• **The task**
According to the forum thread about flaky CI runs on Fly, what share of CI runs had to be manually re-run over the last 24 hours?

Requesting recommendations for making Fly less flaky for CI

We currently use Fly for CI, via creating a new app per-PR, but we’re running into quite a lot of CI flakiness.

Specifically, we’ve had over 50% of CI runs need to be manually re-run over the last 24h due to one of the following errors:

  • WARN Remote builder did not start in time. Check remote builder logs
  • Error Post "https://api.fly.io/graphql": http2: server sent GOAWAY and closed the connection
  • flyctl deploy just gets stuck for a long long time (>20 minutes).

Is there any official way to wrap around this for more consistent CI, ideally some combination of retries and timeouts?
I’m also open to any suggestions from anyone else using flyctl for CI as to how you’d best wrap this.

1 Like

Some of these remote builder issues should have been fixed; but you may want to consider building images locally in the mean while:

flyctl deploy <args> --local-only

You could also choose to build image wherever and push them to Fly’s registry to then later deploy the pushed image: Deploying infrastructure - #2 by kurt | Deployment in CI issue - #3 by ignoramous

Don’t think this approach is super helpful:

  • Locally building is kinda a pain, and we’d like to use remote building since Fly provides it
  • Remote builder issues are transient (ie: immediately retrying often works), and actually only a small portion of our total failures.

I think this approach would need some significant effort to figure out where else we’d be building our image, and yet still not solve majority of the flakiness.

I think I might default to something like for i in {1..3}; do timeout 600 flyctl deploy <args> && break || sleep 15; done - but I’m interested in any other proposals in that genre - which don’t try to work around a single sources of flakiness, but rather provide some limited level of blanket resilience against current and future transient errors due to Fly.

1 Like

• **Provided material**

Au 8.101 12.127 9.177
Ag 6.486 14.864 9.167
Ag -0.001 3.679 9.281
Au 8.102 6.522 9.252
Au 6.534 9.302 9.262
O 3.281 3.748 11.213
O 1.687 6.491 11.213
O 4.8 6.461 11.169
O 0.035 9.274 11.195
O 1.721 12.035 11.173
O 4.893 12.069 11.212
O 8.1 12.123 11.192
O 8.099 6.526 11.278
O 3.256 9.318 11.257
O 6.555 9.29 11.301
O 6.488 14.844 11.255
O 0.014 3.693 11.385
Sc 0.038 5.562 12.215
Sc 6.477 5.569 12.172
Sc 1.659 8.37 12.224
Sc 4.892 8.358 12.164
Sc 0.056 11.176 12.157
Sc 6.513 11.153 12.213

O in place of one Au atom (Ag6Au17O49Sc24, charge -2, atomic moments summing to 0.9 μB), loosely relaxed in r2SCAN:
96
Lattice="9.6723 5.5843 0 0 11.1686 0 0 0 12.2548" pbc="T T T"
Sc 1.678 2.741 0.024
Sc 3.266 5.567 0.045
Sc 4.84 13.931 0.04
Sc 8.1 13.961 0.026
Sc 3.28 11.193 0.098
Sc 8.135 8.382 0.477
O 6.354 7.335 0.938
O 0.067 7.453 0.946
O 0.197 1.717 0.969
O 4.876 4.64 1.023
O 1.658 4.661 1.036
O 3.265 7.441 1.017
O 1.641 10.208 1.021
O 4.93 10.223 1.018
O 8.103 10.484 1.032
O 3.284 13.023 0.965
O 6.492 13.013 1.019
O 8.114 15.828 1.013
O 8.119 8.456 2.58
Ag 0.204 1.483 3.116
Au 1.651 4.642 3.065
Au 4.867 4.616 3.054
Ag 6.222 7.258 3.098
Ag 0.075 7.428 3.05
Au 3.249 7.438 3.056
Au 1.646 10.183 3.052
Au 4.92 10.207 3.051
Au 8.097 10.534 3.077
Au 6.515 13.026 3.052
Au 8.102 15.822 3.052
O 1.657 4.654 5.1
O 4.881 4.66 5.089
O 3.28 7.446 5.099
O 1.635 10.229 5.089
O 4.93 10.223 5.09
O 8.113 10.267 5.126
O 6.505 13.008 5.089
O 8.119 15.843 5.098
O 0.063 1.833 5.225
O 0.061 7.443 5.162
O 6.495 7.438 5.229
O 3.266 13.039 5.156
Sc 3.284 11.204 6.023
Sc 1.686 2.76 6.115
Sc 3.269 5.576 6.09
Sc 1.669 8.385 6.13
Sc 8.137 8.367 6.128
Sc 6.505 11.162 6.148
Sc 4.845 13.937 6.066
Sc 8.105 13.966 6.098
Sc 0.057 5.575 6.157
Sc 6.494 5.582 6.153
Sc 4.899 8.382 6.163
Sc 0.052 11.184 6.171
O 0.057 3.739 7.142
O 1.688 6.513 7.148
O 4.85 6.496 7.147
O 0.043 9.301 7.148
O 3.276 9.327 7.078
O 4.902 12.084 7.136
O 8.104 12.112 7.141
O 6.492 14.872 7.076
O 3.287 3.756 7.15
O 8.104 6.493 7.204
O 6.513 9.325 7.198
O 1.691 12.054 7.154
Au 3.277 3.744 9.189
Au 1.68 6.502 9.181
Au 4.845 6.493 9.173
Au 8.101 6.521 9.247
Au 0.04 9.291 9.178
Ag 3.271 9.338 9.176
Au 1.693 12.057 9.177
Au 4.894 12.08 9.175
Au 8.103 12.118 9.167
Ag 6.485 14.857 9.172
Au 6.541 9.291 9.253
Ag 9.665 9.259 9.267
O 3.272 3.751 11.222
O 1.696 6.503 11.211
O 4.824 6.478 11.192
O 0.04 9.281 11.204
O 1.706 12.047 11.193
O 4.883 12.083 11.21
O 8.106 12.13 11.186
O 8.102 6.542 11.278
O 3.275 9.321 11.272
O 6.569 9.283 11.298
O 6.49 14.852 11.267
O 9.671 9.275 11.384
Sc 0.054 5.579 12.187
Sc 6.487 5.573 12.18
Sc 1.67 8.38 12.228
Sc 4.9 8.365 12.193
Sc 0.052 11.179 12.166
Sc 6.501 11.168 12.172

Ag in place of one O atom (Ag7Au18O47Sc24, charge +1), loosely relaxed in r2SCAN:
96
Lattice="9.6723 5.5843 0 0 11.1686 0 0 0 12.2548" pbc="T T T"
Sc 0.06 5.556 0.04
Sc 6.517 5.585 0.017
Sc 8.047 8.403 0.089
O 0.066 7.427 0.947
O 3.321 13.061 0.884
O 1.728 4.634 0.968
O 4.895 4.652 1.013
O 3.24 7.433 1.003
O 6.44 7.444 0.994
O 1.676 10.168 1
O 4.886 10.244 1.013
O 6.505 13.012 1.013
O 8.134 15.785 1.035
O 8.077 10.268 1.071
Au 0.658 1.793 1.957
Au 1.619 4.597 3.014
Au 4.837 4.631 3.045
Au 3.013 7.435 3.034
Au 1.596 10.238 3.043
Au 4.842 10.262 3.048
Ag 9.643 13.03 3.039
Ag 3.353 13.068 3.01
Ag 5.705 7.442 3.063
Au 8.042 10.261 3.108
Au 6.462 13.013 3.05
Au 8.078 15.778 3.074
Ag 8.267 7.417 3.446
O 3.177 1.857 5.108
O 1.557 4.638 5.051
O 4.791 4.659 5.073
O 8.029 4.67 5.106
O 3.15 7.434 5.064
O 4.817 10.231 5.078
O 8.007 10.197 5.136
O 1.533 10.258 5.077
O 6.411 13.002 5.08
O 9.617 13.025 5.133
O 6.432 7.451 5.181
O 9.587 7.433 5.25
Sc 1.54 2.771 6.089
Sc 4.782 2.78 6.099
Sc 3.162 5.572 6.082
Sc 6.394 5.578 6.148
Sc 1.554 8.378 6.106
Sc 4.791 8.369 6.124
Sc 3.18 11.166 6.079
Sc 6.407 11.16 6.129
Sc 9.628 11.168 6.113
Sc 8.015 13.956 6.117
Sc 9.631 5.606 6.172
Sc 8.037 8.364 6.311
O 3.178 3.731 7.1
O 6.394 3.705 7.071
O 1.584 6.506 7.125
O 4.754 6.5 7.133
O 3.174 9.305 7.051
O 9.664 9.353 7.147
O 4.796 12.09 7.127
O 8.008 12.091 7.148
O 9.627 14.883 7.147
O 6.364 9.329 7.193
O 1.607 12.079 7.161
O 7.989 6.462 7.251
Au 3.266 3.752 9.117
Ag 3.223 9.318 9.146
Au 1.621 6.489 9.161
Au 4.829 6.511 9.172
Au 6.445 9.315 9.222
Ag 9.661 9.312 9.242
Au 1.618 12.087 9.189
Au 4.851 12.087 9.161
Au 8.056 12.081 9.186
Ag 6.472 14.891 9.166
Au 9.67 14.88 9.17
Au 8.09 6.512 9.289
O 3.376 3.784 11.146
O 1.663 6.459 11.201
O 4.902 6.512 11.215
O 0.043 9.292 11.206
O 3.277 9.308 11.246
O 1.627 12.072 11.233
O 4.906 12.081 11.2
O 8.115 12.058 11.227
O 8.186 6.554 11.347
O 6.525 9.299 11.262
O 6.543 14.908 11.269
O 0.01 3.652 11.359
Sc 1.784 2.843 11.995
Sc 3.302 5.597 12.243
Sc 1.671 8.339 12.178
Sc 4.868 8.375 12.221
Sc 0.07 11.067 12.228
Sc 6.493 11.174 12.239
Sc 8.117 13.924 12.243
Sc 4.938 13.964 12.21
Sc 3.28 11.159 12.25

Ag in place of one O atom (Ag7Au18O47Sc24, charge +3), loosely relaxed in r2SCAN:
96
Lattice="9.6723 5.5843 0 0 11.1686 0 0 0 12.2548" pbc="T T T"
Sc 0.002 5.539 0.034
Sc 3.262 5.604 0.004
Sc 6.468 5.579 0.002
Sc 1.616 8.314 0.011
Sc 4.786 8.391 0.038
Sc 3.222 11.169 0.012
Sc 6.419 11.189 0.019
O 3.276 1.892 0.941
O 1.666 4.607 1.026
O 4.868 4.668 1.03
O 6.525 7.497 0.951
O 8.014 10.147 0.974
O 1.54 10.243 0.993
O 4.823 10.256 1.049
O 6.477 13.019 1.033
O 9.666 12.979 0.991
O 8.144 15.83 0.991
O 3.192 7.418 1.059
Ag 8.3 7.401 2.48
Au 8.039 10.186 3.014
Au 1.565 10.254 3.029
Ag 3.744 13.062 3.038
Au 8.092 15.828 3.028
Au 1.636 4.602 3.053
Au 4.843 4.663 3.062
Au 3.003 7.423 3.088
Ag 5.728 7.476 3.103
Au 4.827 10.25 3.08
Au 6.549 13.029 3.065
Ag 9.65 13.013 3.07
Au 1.107 1.823 3.226
O 8.042 10.233 5.041
O 1.604 4.631 5.078
O 4.803 4.659 5.083
O 8.054 4.67 5.052
O 3.173 7.427 5.099
O 6.415 7.442 5.149
O 9.654 7.427 5.125
O 1.589 10.247 5.063
O 4.826 10.232 5.097
O 3.219 13.025 5.135
O 6.448 13.017 5.077
O 9.659 13.023 5.135
Sc 4.822 2.787 6.134
Sc 3.199 5.577 6.134
Sc 6.427 5.588 6.12
Sc 9.653 5.593 6.123
Sc 1.591 8.375 6.14
Sc 8.049 8.366 6.09
Sc 3.215 11.162 6.135
Sc 6.44 11.163 6.109
Sc 9.652 11.163 6.122
Sc 8.045 13.96 6.115
Sc 1.581 2.781 6.19
Sc 4.821 8.367 6.162
O 3.214 3.729 7.143
O 6.44 3.721 7.069
O 3.198 9.304 7.1
O 6.446 9.321 7.119
O 9.644 9.32 7.103
O 4.843 12.088 7.146
O 8.035 12.087 7.141
O 9.648 14.905 7.122
O 1.594 6.496 7.157
O 4.798 6.495 7.164
O 8.045 6.504 7.152
O 1.6 12.074 7.182
Au 6.384 9.344 9.132
Au 9.668 14.849 9.136
Au 1.584 0.943 9.222
Ag 0.026 3.716 9.213
Au 3.248 3.746 9.161
Au 1.609 6.476 9.196
Au 4.825 6.514 9.205
Au 8.081 6.525 9.182
Ag 3.2 9.295 9.207
Au 4.836 12.095 9.182
Au 8.049 12.064 9.183
Ag 6.468 14.888 9.167
O 3.307 3.772 11.197
O 1.619 6.455 11.245
O 8.119 6.521 11.245
O 0.013 9.191 11.171
O 6.292 9.384 11.162
O 8.059 12.036 11.236
O 4.842 12.099 11.228
O 1.564 0.959 11.294
O 4.853 6.535 11.259
O 3.198 9.298 11.323
O 6.503 14.904 11.281
O 0.03 3.617 11.361
Sc 7.886 8.465 11.905
Sc 0.008 10.983 12.014
Sc 1.79 2.856 12.121
Sc 8.065 13.899 12.243
Sc 4.903 13.97 12.223

Ag in place of one O atom (Ag7Au18O47Sc24, charge -1), loosely relaxed in r2SCAN:
96
Lattice="9.6723 5.5843 0 0 11.1686 0 0 0 12.2548" pbc="T T T"
Sc 1.539 8.332 0.032
Sc 9.612 11.11 0.005
Sc 6.379 5.547 0.067
Sc 6.364 11.135 0.05
Sc 1.61 2.766 0.358
O 6.272 7.46 0.894
O 3.343 12.935 0.882
O 9.582 12.988 0.932
O 4.76 4.616 1.013
O 3.165 7.413 0.992
O 1.528 10.203 1.003
O 4.743 10.197 0.999
O 7.958 10.185 0.991
O 6.425 13 0.991
O 7.993 15.68 0.994
O 1.584 4.777 1.056
Ag 8.662 7.142 2.118
Au 1.308 2.12 3.035
Ag 0.027 7.412 3.04
Au 3.172 7.435 3.044
Ag 6.115 7.521 3.03
Au 4.785 10.218 3.038
Au 8.052 10.175 3.031
Au 6.611 13.014 3.03
Au 8.05 15.737 3.044
Au 4.798 4.652 3.055
Au 1.63 4.85 3.117
Au 1.574 10.301 3.055
Ag 3.913 13.018 3.096
O 4.82 4.659 5.097
O 3.251 7.442 5.09
O 6.468 7.465 5.117
O 8.113 10.239 5.069
O 1.632 10.295 5.109
O 4.85 10.262 5.074
O 6.493 13.044 5.068
O 8.106 15.84 5.074
O 0.012 1.848 5.234
O 1.648 4.735 5.171
O 0.02 7.459 5.152
O 3.292 13.024 5.3
Sc 6.49 11.171 6.043
Sc 0.027 0.053 6.146
Sc 1.618 2.794 6.103
Sc 6.469 5.598 6.061
Sc 1.636 8.41 6.068
Sc 4.866 8.391 6.104
Sc 8.123 8.371 6.12
Sc 8.094 13.981 6.113
Sc 4.852 2.802 6.185
Sc 0.03 5.604 6.17
Sc 3.241 5.604 6.175
Sc 3.248 11.195 6.19
O 0.018 3.767 7.149
O 6.492 3.755 7.071
O 4.874 6.534 7.133
O 0.026 9.323 7.135
O 3.254 9.296 7.078
O 6.472 9.342 7.107
O 4.944 12.074 7.149
O 8.052 12.11 7.132
O 3.253 3.77 7.206
O 8.032 6.499 7.16
O 1.644 6.574 7.165
O 1.632 12.093 7.244
Au 6.404 9.329 9.131
Au 3.179 3.716 9.241
Ag 6.448 3.758 9.152
Au 1.592 6.524 9.188
Au 4.816 6.493 9.164
Au 8.019 6.494 9.189
Ag 3.169 9.275 9.155
Au 4.875 12.068 9.165
Au 8.03 12.053 9.166
Au 9.656 14.88 9.156
Au 1.549 0.958 9.292
Ag 0.052 3.676 9.276
O 6.403 3.726 11.237
O 1.544 6.482 11.212
O 4.773 6.454 11.193
O 7.996 6.454 11.233
O 3.1 9.28 11.237
O 6.306 9.344 11.161
O 4.828 12.035 11.179
O 7.984 11.997 11.199
O 9.625 14.841 11.187
O 3.105 3.689 11.282
O 1.463 0.983 11.354
O 0.01 3.592 11.424
Sc 7.913 8.376 12.033
Sc 4.784 13.927 12.143
Sc 3.16 5.557 12.204
Sc 4.718 8.354 12.163
Sc 3.143 11.158 12.198
Sc 7.995 13.889 12.153
Sc 9.593 16.65 12.187

Ag in place of one O atom (Ag7Au18O47Sc24, charge -3), loosely relaxed in r2SCAN:
96
Lattice="9.6723 5.5843 0 0 11.1686 0 0 0 12.2548" pbc="T T T"
Sc 9.599 5.593 0.015
Sc 7.95 8.468 0.06
Sc 8.041 14.01 0.139
Sc 1.666 2.949 0.181
O 1.587 4.892 0.815
O 0.033 7.408 0.8
O 7.971 4.741 0.886
O 6.311 7.506 0.924
O 3.295 13.045 0.9
O 4.797 4.711 0.993
O 3.216 7.518 1.001
O 1.574 10.29 1.021
O 4.798 10.282 0.992
O 8.009 10.356 1.004
O 6.346 13.052 0.99
Au 9.579 7.574 2.219
Au 4.781 4.698 3.037
Ag 0.788 6.213 3.037
Au 3.284 7.53 3.037
Ag 6.463 7.655 3.045
Au 4.851 10.253 3.043
Au 6.331 13.033 3.041
Au 8.906 13.987 3.041
Au 1.745 3.679 3.09
Ag 8.171 5.419 3.084
Au 1.534 10.298 3.081
Au 8.059 10.29 3.055
Ag 3.43 12.739 3.065
O 4.833 4.696 5.078
O 3.252 7.502 5.067
O 1.594 10.334 5.13
O 4.845 10.28 5.091
O 8.089 10.294 5.102
O 6.379 13.039 5.086
O 8.058 4.828 5.212
O 6.447 7.501 5.16
O 9.632 7.454 5.179
O 3.259 13.031 5.224
O 1.593 4.798 5.259
O 0.089 7.417 5.278
Sc 8.093 14.04 5.908
Sc 1.576 2.855 5.984
Sc 3.216 5.621 6.093
Sc 1.604 8.441 6.111
Sc 4.852 8.426 6.121
Sc 8.101 8.416 6.108
Sc 6.47 11.215 6.092
Sc 4.832 2.832 6.158
Sc 6.457 5.626 6.156
Sc 9.654 5.685 6.199
Sc 3.214 11.228 6.175
Sc 0.034 5.648 6.28
O 6.467 3.74 7.064
O 4.82 6.572 7.136
O 3.245 9.348 7.09
O 6.448 9.381 7.146
O 7.997 12.189 7.132
O 1.628 0.996 7.226
O 3.239 3.778 7.153
O 1.71 6.615 7.176
O 8.017 6.598 7.236
O 9.661 9.331 7.163
O 4.872 12.111 7.157
O 9.663 14.941 7.15
Ag 6.479 3.747 9.15
Au 3.215 3.766 9.176
Au 1.671 6.625 9.16
Au 4.824 6.577 9.152
Ag 3.202 9.382 9.162
Au 6.438 9.38 9.173
Au 4.825 12.11 9.17
Au 7.995 12.179 9.157
Au 9.646 14.966 9.18
Au 1.563 1.019 9.268
Au 8.047 6.614 9.252
Ag 9.67 9.233 9.254
O 1.661 6.636 11.143
O 3.196 3.78 11.213
O 6.426 3.755 11.237
O 4.802 6.583 11.169
O 3.169 9.385 11.241
O 6.423 9.388 11.212
O 4.805 12.115 11.184
O 7.955 12.17 11.183
O 9.639 14.976 11.222
O 1.496 1.059 11.327
O 8.07 6.648 11.285
O 9.628 9.216 11.371
Sc 9.667 11.228 12.066
Sc 4.821 2.847 12.169
Sc 6.419 5.629 12.208
Sc 3.2 5.662 12.215
Sc 1.566 8.43 12.245
Sc 4.777 8.445 12.181
Sc 3.161 11.243 12.218
Sc 6.405 11.241 12.243

Ag in place of one O atom (Ag7Au18O47Sc24, charge +2, atomic moments summing to 0.8 μB), loosely relaxed in r2SCAN:
96
Lattice="9.6723 5.5843 0 0 11.1686 0 0 0 12.2548" pbc="T T T"
Sc 6.449 5.576 0.002
Sc 4.778 8.384 0.01
Sc 9.665 11.132 0.019
Sc 3.222 11.168 -0.001
Sc 6.417 11.187 0.025
Sc 1.742 2.824 0.073
O 6.457 7.488 0.937
O 1.658 4.688 1.045
O 4.844 4.665 1.017
O 3.181 7.415 1.035
O 1.575 10.215 1.011
O 4.82 10.241 1.038
O 8.007 10.174 0.973
O 3.353 13.026 0.977
O 6.473 13.024 1.018
O 9.654 12.993 0.97
O 8.097 15.804 1.01
Ag 8.215 7.359 2.392
Au 1.011 1.895 2.83
Au 8.046 10.199 3.017
Au 1.577 10.277 3.047
Au 1.626 4.649 3.073
Au 4.835 4.656 3.055
Au 2.983 7.418 3.07
Ag 5.685 7.476 3.119
Au 4.832 10.246 3.07
Ag 3.693 13.034 3.09
Au 6.535 13.022 3.055
Ag 9.636 13.017 3.06
Au 8.075 15.8 3.051
O 8.065 10.232 5.045
O 1.618 4.639 5.094
O 4.813 4.652 5.083
O 8.069 4.661 5.073
O 3.185 7.421 5.088
O 6.437 7.434 5.144
O 4.837 10.23 5.091
O 1.607 10.257 5.078
O 6.457 13.017 5.076
O 9.669 13.024 5.137
O 0.031 1.836 5.152
O 3.236 13.02 5.163
Sc 0.002 0.03 6.117
Sc 3.213 5.57 6.144
Sc 6.445 5.585 6.119
Sc 1.603 8.379 6.127
Sc 8.095 8.351 6.07
Sc 6.458 11.157 6.094
Sc 9.667 11.16 6.135
Sc 4.832 13.953 6.147
Sc 8.062 13.959 6.122
Sc 1.584 2.764 6.154
Sc 4.843 8.366 6.152
Sc 3.227 11.163 6.151
O 3.219 9.293 7.092
O 6.464 9.316 7.113
O 9.659 9.324 7.115
O 4.869 12.078 7.146
O 8.044 12.084 7.139
O 6.453 14.889 7.073
O 9.667 14.9 7.134
O 3.229 3.73 7.166
O 1.61 6.505 7.152
O 4.815 6.497 7.153
O 8.05 6.5 7.166
O 1.624 12.07 7.21
Au 6.404 9.338 9.127
Ag 0.054 3.685 9.232
Au 3.223 3.722 9.193
Au 1.607 6.487 9.184
Au 4.829 6.506 9.188
Au 8.085 6.524 9.2
Au -0.001 9.293 9.152
Ag 3.198 9.3 9.191
Au 4.848 12.087 9.177
Au 8.05 12.066 9.177
Ag 6.468 14.898 9.162
Au 1.591 0.942 9.254
O 3.23 3.724 11.24
O 1.601 6.471 11.225
O 4.839 6.522 11.234
O 0.006 9.267 11.194
O 6.312 9.376 11.159
O 8.049 12.044 11.224
O 4.843 12.088 11.215
O 1.557 0.98 11.335
O 8.118 6.515 11.267
O 3.192 9.302 11.299
O 6.485 14.91 11.265
O 0.046 3.609 11.39
Sc 7.904 8.461 11.94
Sc 0.009 11.031 12.14
Sc 3.24 5.591 12.214
Sc 8.059 13.914 12.221
Sc 4.882 13.965 12.197
Sc 1.603 8.328 12.252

• **Your response**
Over 50% of them.